Review: Woman and Child
Sinan Mohebi and Parinaz Izadyar in Woman and Child

"Aren't we supposed to see my side of the story?" It's a great female character at the heart of a multi-faceted narrative echoing vast moral and societal issues that Iranian director Saeed Roustaee has masterfully directed in Woman and Child, unveiled in competition at the 78th Cannes Film Festival. As is often the case in his country's cinema, it's a question of the tense boundary between what is immoral and what is illegal, as well as the cultural locks that are conducive to concealment, misunderstanding and even drama.

It's a dizzying kaleidoscope that the director spins like the optical spinning top of one of the protagonists, to the rhythm of the impressive small-perimeter sequence shots that he is so fond of, and which we've already seen in Just 6.5 and Leila’s Brothers. But this virtuosity is by no means an empty formula or a series of ostentatious directorial stunts, for while assembling a fascinating, rich tableau that gives real identity to the multiple characters interacting in its plot, the film remains firmly focused on Mahnaz (the impressive Parinaz Izadyar), whose entire perception of existence is about to be violently called into question.

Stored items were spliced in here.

First-principles data

| Crystal | Symmetry | Case | Functional | Remark | Result |
|---|---|---|---|---|---|
| Ti3AlC | Pm-3m | As substituting for Al, 25% As | DFT-LDA | - | DOS within ~0.4 eV of E$_F$ 0.711 states/eV per atom |
| CaPd$_4$P$_2$ (calcium palladium phosphide) | P4$_2$/mnm | La on the Ca site, 1 in 4 | HSE06 hybrid DFT | - | DOS within ~0.4 eV of E$_F$ 0.336 states/eV per atom |
| Ta2Nb2W7Mo | P3m1 | Hf substituting for Nb (14-fold site), 1 in 6 | GAM | - | DOS within ~0.4 eV of E$_F$ 0.576 states/eV per atom |
| Zr3Pd2Zn | P4mm | neutral Pd vacancy (13-fold site), 24-atom cell | r2SCAN-L | - | DOS within ~0.4 eV of E$_F$ 0.815 states/eV per atom |
| yttrium tetraboride (YB$_4$) | P4/mbm | Sr on the Y site, 1 in 8 | HSE06 hybrid DFT | - | DOS within ~0.4 eV of E$_F$ 0.104 states/eV per atom |
| Mn3Ge | P63/mmc | Ag substituting for Ge, 16.7% Ag | r2SCAN meta-GGA | - | DOS within ~0.4 eV of E$_F$ 0.740 states/eV per atom; near-E$_F$ spin polarization -43.98 %; net spin magnetisation per cell 66.3 Bohr magnetons; maximum atom-resolved spin moment 3.827 Bohr magnetons |
| Ca2MnBiO6 | C2/m | - | TASK | - | DOS within ~0.4 eV of E$_F$ 0.145 states/eV per atom; near-E$_F$ spin polarization -6.50 %; maximum atom-resolved spin moment 3.294 Bohr magnetons |
| palladium ditelluride (PdTe$_2$) | Pnma | - | HSE06 hybrid DFT | - | DOS within ~0.4 eV of E$_F$ 0.360 states/eV per atom |
| intermetallic ScAgGa | P$\bar{6}$m2 | - | r2SCAN+SOC | - | DOS within ~0.4 eV of E$_F$ 0.600 states/eV per atom |
| intermetallic CrIr$_2$ | P$\bar{6}$2m | - | r2SCAN meta-GGA | - | DOS within ~0.4 eV of E$_F$ 0.910 states/eV per atom |
| ordered In$_{0.75}$Al$_{0.25}$P$_{0.5}$Sb$_{0.5}$ | Pm | Se on the P site (next to 1 Al and 3 In), 1 in 8 | DFT (PBEsol) | - | DOS within ~0.4 eV of E$_F$ 0.195 states/eV per atom |
| ordered W$_{2.5}$Mo$_{0.5}$Al | P$\bar{4}$m2 | - | r2SCAN meta-GGA | - | DOS within ~0.4 eV of E$_F$ 0.382 states/eV per atom |
| intermetallic ScPdAuZn | F$\bar{4}$3m | - | DFT-LDA | - | DOS within ~0.4 eV of E$_F$ 0.491 states/eV per atom |
| Ba2Al | I4/mmm | - | HSE06 hybrid DFT | - | DOS within ~0.4 eV of E$_F$ 0.725 states/eV per atom |
| YZnGa5 | P4/mmm | - | r2SCAN meta-GGA | - | DOS within ~0.4 eV of E$_F$ 0.325 states/eV per atom |
| intermetallic Mg$_2$Pd$_3$Sn$_3$ | P6$_3$/mcm | Pb on the Mg site, 1 in 8 | DFT (PBEsol) | - | DOS within ~0.4 eV of E$_F$ 0.347 states/eV per atom |
| intermetallic RuCo | R$\bar{3}$m | - | r2SCAN+rVV10 | - | DOS within ~0.4 eV of E$_F$ 1.042 states/eV per atom; near-E$_F$ spin polarization -16.71 %; maximum atom-resolved spin moment 2.047 Bohr magnetons |
| CrPt7 | P-1 | - | HSE06 hybrid DFT | - | DOS within ~0.4 eV of E$_F$ 0.729 states/eV per atom; near-E$_F$ spin polarization 33.07 %; maximum atom-resolved spin moment 3.284 Bohr magnetons |
| ordered Hf$_{1.5}$Ti$_{0.5}$V$_3$Mo$_2$ | Cm | - | HSE06 hybrid DFT | - | DOS within ~0.4 eV of E$_F$ 0.871 states/eV per atom |
| intermetallic Au$_2$CuZn$_4$ | R$\bar{3}$m | neutral Cu-on-Zn antisite defect (13-fold site), 28-atom cell | r2SCAN+SOC | doubtful | DOS within ~0.4 eV of E$_F$ 0.235 states/eV per atom |
| Mg$_4$Hf$_4$CuAg$_3$Zn$_4$ | P$\bar{4}$3m | - | DFT (PBEsol) | doubtful | DOS within ~0.4 eV of E$_F$ 0.374 states/eV per atom |
| ZrMoGe (zirconium molybdenum germanide) | Pnma | - | r2SCAN meta-GGA | - | DOS within ~0.4 eV of E$_F$ 0.441 states/eV per atom |
| YbPtGe (ytterbium platinum germanide) | Pnma | - | TM | - | DOS within ~0.4 eV of E$_F$ 0.473 states/eV per atom |
| intermetallic NbPd$_5$ | C2/m | - | rMS-RPBEl | - | DOS within ~0.4 eV of E$_F$ 0.788 states/eV per atom |
| Hf$_2$Nb$_3$MoN$_6$ (hafnium niobium molybdenum nitride) | Amm2 | - | HSE03 | - | DOS within ~0.4 eV of E$_F$ 0.282 states/eV per atom |
| intermetallic Ti$_3$CuZn$_2$ | P4/mmm | neutral interstitial H, 24-atom cell | DFT (PBEsol) | - | DOS within ~0.4 eV of E$_F$ 1.038 states/eV per atom |
| RhIn$_2$S$_4$ (rhodium indium sulfide) | Imma | N on the S site (next to 3 In and 1 Rh), 1 in 16 | r2SCAN+SOC | - | DOS within ~0.4 eV of E$_F$ 0.238 states/eV per atom |
| Pt2InS3 | P-3m1 | - | rSCAN | - | DOS within ~0.4 eV of E$_F$ 0.293 states/eV per atom |
| platinum (Pt) | Fm$\bar{3}$m | Pb on a lattice site, 1 in 27 | r2SCAN meta-GGA | - | DOS within ~0.4 eV of E$_F$ 1.316 states/eV per atom |
| intermetallic Zr$_8$Cr$_2$FePt | C222 | - | DFT (PBEsol) | - | DOS within ~0.4 eV of E$_F$ 1.314 states/eV per atom; near-E$_F$ spin polarization -2.61 %; mixing enthalpy with respect to C222 Zr$_8$Fe$_3$Pt and C222 Zr$_8$Cr$_3$Pt -2.318 meV per atom |
| Ba2AgB2O6 | C2/m | - | HSE06 hybrid DFT | - | DOS within ~0.4 eV of E$_F$ 0.090 states/eV per atom |
| intermetallic MoAl$_{12}$ | Im$\bar{3}$ | - | vdW-DF | - | DOS within ~0.4 eV of E$_F$ 0.356 states/eV per atom |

“Don't you know your own son?” Bringing up her two children alone with the help of her mother (Fereshteh Sadr Orafaee) and sister Mehri (Soha Niasti), the whole little family sharing the same flat; nurse, widow and young forty-something Mahnaz is about to remarry ambulance driver Hamid (Payman Maadi) who is very keen to make their relationship official. However, the existence of the boisterous teenager Aliyar (Sinan Mohebi) and his little sister Neda (Arshida Dorostkar), who are unaware of their mother's romance, poses a problem for the imminent arrival of Hamid's family (who are still unaware that Mahnaz is a mother) to discuss the wedding ceremony. So for the time being it's best to keep the children out of sight, and they are put up with their paternal grandfather (Hassan Pourshirazi). To add to the complexity of the situation (a formidable scenario written by the director), the insolent Alyar is suspended from school for a week by the headmaster Samkhanian (Maziar Seyedi). And soon Mahnaz has a veritable nightmare on her hands. And “this is only the beginning…”.

Woman and Child is a fascinating, very fine, in vivo study of the potentially devastating power of what is left unsaid, of the grey area of love and family ties between compromise, truth and lies (“you know he's lying, but you want to believe him), of guilt and the desire for justice or revenge, and of the ethics of parenting. Woman and Child is an exceptionally rich psychological film that takes its time and is full of twists and turns. Above all, it is a magnificent and poignant portrait of a woman who refuses to let anyone decide for her.

Woman and Child was produced by Iranian companies Boshra Film and Iris Film and co-produced by French company Goodfellas which will also handle international sales.